I’ve never really looked at what Steven Soderbergh‘s The Good German (Warner Bros., early-mid fall ’06) actually is (or seems to be), and then along comes Garth Franklin and Dark Horizons with a short profile. It’s been directed by Soderbergh from a script by Paul Attanasio (and based on Joseph Kanon’s novel), with a cast including George Clooney, Cate Blanchett, Tobey Maguire, Beau Bridges and Jack Thompson. It’s a risky romance drama set in the bombed-out ruins of post-WWII Berlin, and it’s going to be a modest thing…perhaps an engrossing and well-made modest thing, but modest all the same with everyone wearing 1947 haircuts. U.S. Army war correspondent Jake Geismar (Clooney) is putting the blocks to former girlfriend Lena Brandt (Blanchett) while she tries to hook up with her missing husband Emil (Christian Oliver) so they can get out of Berlin and…I don’t know what. (Move to New Jersey? Buy a ranch in Northern California?) But Emil is the object of a manhunt by both the American and Russian armies, and “intrigue mounts as Jake tries to uncover the secrets Lena may be hiding in her desperation to get herself and her husband out of Berlin,” etc., etc. Tully (Tobey Maguire), a soldier in the American army motor pool assigned to drive Jake around Berlin, has black market connections that may be Lena’s way out — or lead them all into even darker territory. See what I mean?
This is almost the best review I’ve seen anywhere of Firewall. I don’t know who “Jeremy and Clint” are (the site says they’ve “been selectively reviewing films for a decade”), but I’d like to hear from them about each and every film henceforth. (This strip on Brokeback Mountain is less to my liking, but it makes a couple of fair/astute points.) Seriously…this is good stuff.

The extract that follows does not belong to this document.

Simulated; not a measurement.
{"material": "YIn₃ on AlN(10-10)", "family": "contacts to nitride semiconductors", "design": {"semiconductor": "AlN", "face": "(10-10)", "contact": "YIn3"}, "name": "YIn₃ on AlN(10-10)", "semiconductor": "AlN", "semiconductor_face": "(10-10)", "contact": "YIn3", "contact_structure": "relaxed from COD 1539399", "contact_space_group": "Pm-3m", "spin": "none, so any magnetic order is left out", "terminating_element": null, "segregated_element": null, "method": "Periodic cells of alternating semiconductor and contact, each with two interfaces and its own orientation of the contact, which takes the strain. The learned potential PET-MAD chose each cell's endings and arrangement. Our DFT code then relaxed all but the semiconductor's middle in r²SCAN (PAW, 480 eV). A barrier joins r²SCAN's Fermi level to the bulk's HSE06 band edges through the electrostatic potential in that middle, with spin–orbit coupling in the valence edge. It and the interface energy are means of the cell's two interfaces. The interface energy is against the bulk semiconductor and the strained contact, whose strain energy is the learned potential's, at the chemical potentials given, which are in the middle of any range that is left free, and against the pure element for any added atoms. That with no reservoir has each cell at the potentials that favour it least, of those that the two crystals allow. A relaxation has settled once its forces are under 0.12 eV/Å and the next step promises under 0.03 eV, or once they are under 0.35 eV/Å and two steps have gained under 0.03 eV.", "check_against_measurements": {"summary": "This method failed its comparison with measurements on such contacts. Against published electron barriers of 13 contacts on GaN and AlN, it was 1.16 eV off (root mean square), though studies of n-type and p-type layers differ by more than that among themselves. Within one study, the difference between two contacts was 1.00 eV off, which is worse than the 0.42 eV of predicting none. AlGaN₂, BN, most compounds and interface energies are unchecked. That comparison came before the search was made to favour stoichiometric faces, and a rerun of most of its cases was still worse than predicting none. The calculated gaps of GaN and AlN are 3.15 and 5.61 eV, against a measured 3.43 (Liu et al., MRS Proceedings) and 6.02 (Physical Review B 82, 075208, 2010). So these values are this method's, and aren't known to be a real contact's.", "properties": {}}, "notes": ["with one cell, the barrier is that of the arrangement found, and another search could give a different one", "every interface is clean and at 0 K; the search lets the outer 3 to 4 Å of each crystal mix, which for a reactive metal can take up most or all of the contact, as that may be only 11 Å thick", "the search is short and can miss the lowest arrangement, and the barriers have no image lowering or band bending", "the k-mesh is shifted to leave out the zone's centre, so states at a band's very edge aren't sampled; a negative barrier means that the Fermi level lies in the band, and its size is rough", "VASP supplied the band edges' small steps from the k-mesh to the true extrema, and the spin–orbit shift", "in choosing the cells, any more or less N than a stoichiometric face has was priced at whichever end of the semiconductor's range of chemical potentials favours it least"], "electron_barrier_eV": 2.18, "hole_barrier_eV": 3.43, "hse06_band_gap_eV": 5.61, "interface_energy_J_per_m2": 1.81, "interface_energy_with_no_reservoir_J_per_m2": 2.18, "values_are": "means over the cells", "cells_without_a_result": 0, "barrier_standard_error_eV": 0.27, "barrier_standard_error_is": "from the 0.27 eV by which such a contact's cells usually scatter", "chemical_potentials_against_the_elements_eV": {"Al": -1.63, "N": -1.63, "Y": -1.08, "In": -0.36}, "cells": [{"contact_face": "(100)", "contact_strains_percent": [1.6, -4.8], "area_angstrom2": 61.8, "formula": "Al72In28N72Y12", "electron_barrier_eV": 2.18, "hole_barrier_eV": 3.43, "interface_energy_J_per_m2": 1.81, "k_mesh": [4, 4, 1], "largest_force_eV_per_angstrom": 0.088, "relaxation_settled": true, "thickest_mixed_layer_angstrom": 0.0, "contact_atoms": 40, "contact_atoms_over_3.6_angstrom_from_the_semiconductors": 30, "structure_from_the_learned_potential": {"lattice_angstrom": [[-6.212, 0.0, 0.0], [-3.106, -9.947, 0.0], [1.545, -4.145, 41.03]], "species": ["In", "In", "In", "In", "In", "In", "In", "In", "Y", "Y", "Y", "N", "N", "N", "N", "Al", "Al", "Al", "Al", "N", "Al", "N", "Al", "N", "Al", "N", "Al", "N", "Al", "N", "Al", "N", "Al", "N", "Al", "N", "N", "N", "N", "Al", "Al", "Al", "Al", "Al", "N", "Al", "N", "Al", "N", "Al", "N", "Al", "N", "Al", "N", "Al", "N", "Al", "N", "Al", "N", "Al", "N", "Al", "N", "Al", "N", "Al", "N", "Al", "N", "Al", "N", "Al", "N", "Al", "N", "Al", "N", "Al", "N", "Al", "N", "Al", "N", "Al", "N", "Al", "N", "Al", "N", "Al", "N", "Al", "N", "Al", "N", "Al", "N", "Al", "N", "Al", "N", "Al", "N", "Al", "N", "Al", "N", "Al", "N", "Al", "N", "Al", "N", "Al", "N", "Al", "N", "Al", "N", "Al", "N", "Al", "Al", "Al", "Al", "N", "N", "N", "N", "Al", "N", "Al", "N", "Al", "N", "Al", "N", "Al", "N", "Al", "N", "Al", "N", "Al", "N", "Al", "Al", "Al", "Al", "N", "N", "N", "N", "Y", "Y", "Y", "In", "In", "In", "In", "In", "In", "In", "In", "Y", "Y", "Y", "In", "In", "In", "In", "In", "In", "In", "In", "In", "Y", "Y", "Y", "In", "In", "In"], "cartesian_positions_angstrom": [[-3.075, -2.24, -15.834], [-6.243, -2.235, -15.835], [-6.286, -8.654, -15.785], [-3.027, -8.652, -15.782], [-3.037, -5.571, -15.73], [-6.275, -5.573, -15.722], [-1.549, -0.089, -13.772], [-4.654, -4.104, -13.603], [-4.655, -0.966, -13.477], [-4.658, -7.106, -13.062], [-1.549, -3.049, -13.044], [-6.242, -1.908, -11.268], [-3.081, -1.905, -11.268], [-3.19, -6.909, -11.242], [-6.13, -6.91, -11.243], [-6.139, -5.048, -11.168], [-3.18, -5.046, -11.164], [-0.089, -0.031, -11.155], [-3.018, -0.031, -11.151], [-1.554, -4.364, -10.463], [-7.766, -7.46, -10.457], [-7.766, -9.372, -10.426], [-4.661, -2.485, -10.375], [-4.66, -4.374, -10.253], [-1.555, -2.438, -10.258], [-4.659, -9.347, -10.213], [-4.66, -7.467, -10.189], [-7.765, -6.875, -8.609], [-7.766, -4.982, -8.536], [-4.66, -1.889, -8.566], [-4.66, 0.003, -8.533], [-1.554, -1.897, -8.497], [-4.66, -4.964, -8.465], [-4.66, -6.853, -8.462], [-1.554, -0.005, -8.433], [-3.09, -4.377, -7.637], [-6.23, -4.377, -7.637], [-3.089, -9.348, -7.627], [-6.231, -9.348, -7.627], [-6.234, -7.448, -7.617], [-3.084, -7.448, -7.617], [-3.121, -2.48, -7.616], [-6.198, -2.48, -7.616], [-3.1, -4.962, -5.816], [-3.098, -6.859, -5.841], [-6.218, -4.962, -5.816], [-6.22, -6.859, -5.84], [-3.099, -9.935, -5.812], [-6.209, -1.887, -5.842], [-6.219, -9.935, -5.812], [-3.109, -1.887, -5.842], [-4.659, -7.446, -4.931], [-4.659, -9.345, -4.931], [-7.765, -7.446, -4.931], [-7.765, -9.345, -4.931], [-1.553, -2.472, -4.931], [-1.553, -4.371, -4.931], [-4.659, -2.472, -4.931], [-4.659, -4.371, -4.931], [-1.553, -4.959, -3.138], [-7.765, -6.858, -3.138], [-4.659, -4.959, -3.138], [-4.659, -6.858, -3.138], [-7.765, -9.932, -3.138], [-4.659, -1.885, -3.138], [-4.659, -9.932, -3.138], [-1.553, -1.885, -3.138], [-3.106, -7.446, -2.242], [-3.106, -9.345, -2.242], [-6.212, -7.446, -2.242], [-6.212, -9.345, -2.242], [-6.212, -2.472, -2.242], [-6.212, -4.371, -2.242], [-3.106, -2.472, -2.242], [-3.106, -4.371, -2.242], [-6.212, -4.959, -0.448], [-6.212, -6.858, -0.448], [-3.106, -4.959, -0.448], [-3.106, -6.858, -0.448], [-6.212, -9.932, -0.448], [-3.106, -1.885, -0.448], [-3.106, -9.932, -0.448], [-6.212, -1.885, -0.448], [-7.765, -7.446, 0.448], [-7.765, -9.345, 0.448], [-4.659, -7.446, 0.448], [-4.659, -9.345, 0.448], [-4.659, -2.472, 0.448], [-4.659, -4.371, 0.448], [-1.553, -2.472, 0.448], [-1.553, -4.371, 0.448], [-4.659, -4.959, 2.242], [-4.659, -6.858, 2.242], [-1.553, -4.959, 2.242], [-7.765, -6.858, 2.242], [-4.659, -9.932, 2.242], [-1.553, -1.885, 2.242], [-7.765, -9.932, 2.242], [-4.659, -1.885, 2.242], [-6.212, -7.446, 3.138], [-6.212, -9.345, 3.138], [-3.106, -7.446, 3.138], [-3.106, -9.345, 3.138], [-3.106, -2.472, 3.138], [-3.106, -4.371, 3.138], [-6.212, -2.472, 3.138], [-6.212, -4.371, 3.138], [-3.106, -4.959, 4.931], [-3.106, -6.858, 4.931], [-6.212, -4.959, 4.931], [-6.212, -6.858, 4.931], [-3.106, -9.932, 4.931], [-6.212, -1.885, 4.931], [-6.212, -9.932, 4.931], [-3.106, -1.885, 4.931], [-4.666, -7.448, 5.812], [-4.662, -9.346, 5.842], [-7.758, -7.448, 5.812], [-7.762, -9.346, 5.841], [-1.546, -2.475, 5.816], [-1.546, -4.371, 5.84], [-4.665, -2.475, 5.816], [-4.667, -4.371, 5.84], [-1.566, 0.008, 7.616], [-4.644, 0.008, 7.615], [-7.742, -4.96, 7.616], [-4.68, -4.96, 7.616],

The N.Y. Times‘ David Carr (a.k.a., “the Bagger”) is sounding alarmed about the unwashed multitudes not turning up in sufficient numbers to see the four Best Picture nominees still in theatres — Brokeback Mountain, Munich, Good Night, and Good Luck and Capote . The import of this will be low ratings for the Oscar telecast, disappointing ad revenues for ABC and a generally bad impact upon the reputation of the Oscar Awards. Let me say this about that (as John F. Kennedy used to say): Fuck the ratings, fuck ABC’s ad revenue worries, fuck the unwashed multitudes for continuing to be relatively unmotivated about seeing Capote and all the other deserving Best Picture nominees, and — last but not least — downsize the Oscar show and put it on cable if need be because the culture is devolving, centers of cultivation are shrinking, and quality movies are simply no longer mass-market attractions. (Unless, that is, the ending of a quality film makes people cry and the word gets around about this.) This is the world we live in and the way it regrettably is. Deal with it, work with it and please stop kvetching about the lack of across-the-board support. If you’re serving elegant cuisine at a not-very-expensive restaurant that critics and people with taste have been salivating over, do you go out on the street and say, “This is a disaster!…all those people eating at McDonald’s, Wendy’s, KFC and Carl’s Jr. aren’t coming to sample our dishes. What are we doing wrong? Our legitimacy is at stake!”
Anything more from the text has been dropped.